Victoria Claflin Woodhull asserts her right to vote. (MPI/Getty Images)


Spent Election Day in jail

On Nov. 2, 1872, three days before that year’s election Woodhull was arrested and incarcerated in a New York City jail. Her crime: she published (and then violated state law by using the postal service to distribute) allegedly scandalous articles in her weekly newspaper. One of the articles was about an alleged affair between Rev. Henry Ward Beecher, a popular Brooklyn minister, and Elizabeth Tilton, the wife of Beecher’s friend, journalist Theodore Tilton (who wrote a fawning biography of Woodhull and in all probability had an affair with her).

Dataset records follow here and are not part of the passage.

MACE-MPA-0 (machine-learned potential) predicts that CsPbInCl<sub>6</sub> (space group P312) ((0001) plane strained biaxially by +1.5%, remaining dimensions unchanged) has a strain energy per atom of 1.867 meV atom⁻¹ and a mean in-plane stress (negative in compression) of 0.493 GPa.

MACE-MPA-0 (machine-learned potential) predicts that Mn<sub>2</sub>FeCo<sub>4</sub>Ni<sub>5</sub> (space group Pmm2) (under biaxial strain of -1.5% in the (001) plane) has a strain energy per atom of 4.006 meV atom⁻¹ and a mean in-plane stress (negative in compression) of -3.943 GPa.

SevenNet-l3i5 (machine-learned potential) gives AgSc4AlSe8 (space group P-42m) (-1.2% uniaxial strain along [100]) a strain energy per atom of 0.219 meV atom⁻¹ and a σ (uniaxial, tension positive) of -0.181 GPa.

LAK gives L12 Pd<sub>3</sub>Sn (under biaxial strain of -2% in the (001) plane) a strain energy per atom of 7.747 meV atom⁻¹ and a mean in-plane stress (negative in compression) of -3.737 GPa.

SevenNet-l3i5 (machine-learned potential) gives TiNbNi<sub>2</sub>Zn<sub>2</sub> (space group P-3m1) ((0001) plane strained biaxially by +1.5%, remaining dimensions unchanged) a strain energy per atom of 7.053 meV atom⁻¹ and a mean in-plane stress (negative in compression) of 5.245 GPa.

vdW-DF2 gives MgAg<sub>2</sub>SnSe<sub>4</sub> (space group I-42m) (under biaxial strain of -1.5% in the (110) plane) a strain energy per atom of 2.631 meV atom⁻¹ and a mean in-plane stress (negative in compression) of -0.913 GPa.

DFT (r2SCAN) gives Pb<sub>5</sub>SnSe<sub>6</sub> (space group P-3m1) (+2% [0001] uniaxial strain) a strain energy per atom of 1.795 meV atom⁻¹ and a σ (uniaxial, tension positive) of 1.021 GPa.

DFT (PBEsol) predicts that PtCu (space group C2) ((100) plane strained biaxially by -3.6%, remaining dimensions unchanged) has a strain energy per atom of 65.91 meV atom⁻¹ and a mean in-plane stress (negative in compression) of -23.97 GPa.

PBEsol+D3 predicts that Mg<sub>2</sub>CdZnO<sub>4</sub> (space group Pm) (+0.8% [100] uniaxial strain) has a strain energy per atom of 0.206 meV atom⁻¹ and a σ (uniaxial, tension positive) of 0.645 GPa.

PET-OMat-S (machine-learned potential) gives V5Co (space group Cmmm) (-0.75% biaxial strain in the (001) plane) a strain energy per atom of 1.061 meV atom⁻¹ and a mean in-plane stress (negative in compression) of -1.787 GPa.

MACE-MPA-0+D3(BJ) (machine-learned potential) gives W<sub>2</sub>S<sub>2</sub>SeTe (space group P3m1) (under biaxial strain of -1% in the (0001) plane) a strain energy per atom of 2.725 meV atom⁻¹ and a mean in-plane stress (negative in compression) of -2.204 GPa.

DFT (r2SCAN) predicts that CuHg<sub>2</sub>AlSe<sub>4</sub> (space group Cm) (+1% [001] uniaxial strain) has a strain energy per atom of 0.256 meV atom⁻¹ and a σ (uniaxial, tension positive) of 0.353 GPa.

DFT (r2SCAN) gives Ag2O3 (space group Fdd2) (+1% biaxial strain in the (100) plane) a strain energy per atom of 1.110 meV atom⁻¹ and a mean in-plane stress (negative in compression) of 1.696 GPa.

PET-OMAD-S (machine-learned potential) predicts that BaIrO<sub>2</sub> (space group Cmcm) ((010) plane strained biaxially by +2%, remaining dimensions unchanged) has a strain energy per atom of 7.469 meV atom⁻¹ and a mean in-plane stress (negative in compression) of 3.306 GPa.

DFT (PBEsol) predicts that Cu2HgSnSSe3 (space group #8) (ε = -1.5% along [001], all other strain components zero) has a strain energy per atom of 1.785 meV atom⁻¹ and a σ (uniaxial, tension positive) of -1.518 GPa.

PET-OMat-S (machine-learned potential) predicts that Fe<sub>2</sub>PtAl<sub>3</sub> (space group P4/mmm) (-1% [100] uniaxial strain) has a strain energy per atom of 0.551 meV atom⁻¹ and a σ (uniaxial, tension positive) of -1.419 GPa.

MACE-MPA-0 (machine-learned potential) gives Cu<sub>2</sub>HgSiSeTe<sub>3</sub> (space group Cm) (under biaxial strain of +3% in the (100) plane) a strain energy per atom of 13.44 meV atom⁻¹ and a mean in-plane stress (negative in compression) of 2.486 GPa.

HSE03 predicts that NbAs (space group I41md) (+1.5% shear strain between [100] and [001]) has a strain energy per atom of 0.902 meV atom⁻¹ and a tangential stress of 1.237 GPa.

DFT (r2SCAN) gives SnPb4S2Te3 (space group I4mm) (-0.8% biaxial strain in the (001) plane) a strain energy per atom of 1.601 meV atom⁻¹ and a mean in-plane stress (negative in compression) of -1.003 GPa.

DFT (r2SCAN) predicts that La<sub>2</sub>YScO<sub>6</sub> (space group P2<sub>1</sub>/c) (under biaxial strain of +1.6% in the (001) plane) has a strain energy per atom of 5.931 meV atom⁻¹ and a mean in-plane stress (negative in compression) of 4.271 GPa.

r²SCAN+D3(BJ) gives Zr4S2Se5Te (space group P3m1) (+1.5% biaxial strain in the (0001) plane, other dimensions held) a strain energy per atom of 4.802 meV atom⁻¹ and a mean in-plane stress (negative in compression) of 2.020 GPa.

BLYP gives Ti<sub>2</sub>PtNiSi<sub>2</sub> (space group R3m) (+2.4% axial strain along [11-20] at fixed cross-section) a strain energy per atom of 6.433 meV atom⁻¹ and a σ (uniaxial, tension positive) of 5.364 GPa.

PET-OMat-S+D3(BJ) (machine-learned potential) gives W<sub>2</sub>TiS<sub>5</sub>Te (space group Cm) (under biaxial strain of +1% in the (001) plane) a strain energy per atom of 1.246 meV atom⁻¹ and a mean in-plane stress (negative in compression) of 1.029 GPa.

r²SCAN+SOC gives UNi<sub>5</sub> (space group F-43m) ((111) plane strained biaxially by +4.5%, remaining dimensions unchanged) a strain energy per atom of 65.44 meV atom⁻¹ and a mean in-plane stress (negative in compression) of 16.63 GPa.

"Get thee behind me, (Mrs.) Satan!" 1872 caricature by Thomas Nast: Wife, carrying heavy burden of children and drunk husband, admonishing (Mrs.) Satan (Victoria Woodhull), "I'd rather travel the hardest path of matrimony than follow your footsteps." Mrs. Satan's sign reads, "Be saved by free love." (Library of Congress)


Presidential Candidate

Like Clinton, Woodhull was insulted by her enemies in the press as a "witch" and portrayed in political cartoons as "Mrs. Satan." In 1872, she was 34 and hence one year shy of the 35-year-old constitutional age requirement to be U.S. president. The Equal Rights Party had selected as her running mate Frederick Douglass, the former slave and abolitionist, except it had not bothered to ask him first. He ignored Woodhull and the party and campaigned for the Republican incumbent (and eventual winner), Ulysses S. Grant. And even if she had not been locked up on election day, she could not have voted for herself and neither could the women who supported her.

Cabinet card portrait photograph of Victoria Woodhull, ca. 1870.

It is not known how many popular votes the Woodhull-Douglass ticket received, though the number was likely not much more than a few thousand. Nothing came of the obscenity charges against Woodhull.

Since 1872, many more women have run for U.S. president; some (such as Clinton in 2008) as contenders for Democratic and Republican parties, but the majority for third or fringe parties.

Victoria Woodhull, no doubt, would have been supportive and sympathetic.

"I announce myself as candidate for the presidency," Woodhull said in 1872. "I anticipate criticism; but however unfavorable I trust that my sincerity will not be called into question."

Victoria Woodhull, disparaged because of her unconventional personal life and inability to earn a single electoral vote, was the first woman to run for president, in 1872. (Getty Images)


Off to England

In a time when divorce was looked down upon, Woodhull was married three times, had many lovers and spoke publicly about sexuality and social reform. It is no wonder she was scrutinized for her beliefs. Woodhull and her sister moved to England in 1877. Woodhull continued to write, and published a magazine with her daughter for nearly a decade.

She married her last husband, John Biddulph Martin, in 1883. From then on, she was known as Victoria Woodhull Martin.

Victoria Woodhull and her sister, Tennessee Claflin in the front row, with fellow suffragists in 1910. (Library of Congress/Corbis/VCG via Getty Images)

Victoria Claflin Woodhull Martin died June 9, 1927 in Bredeon’s Norton, Worcestershire, England.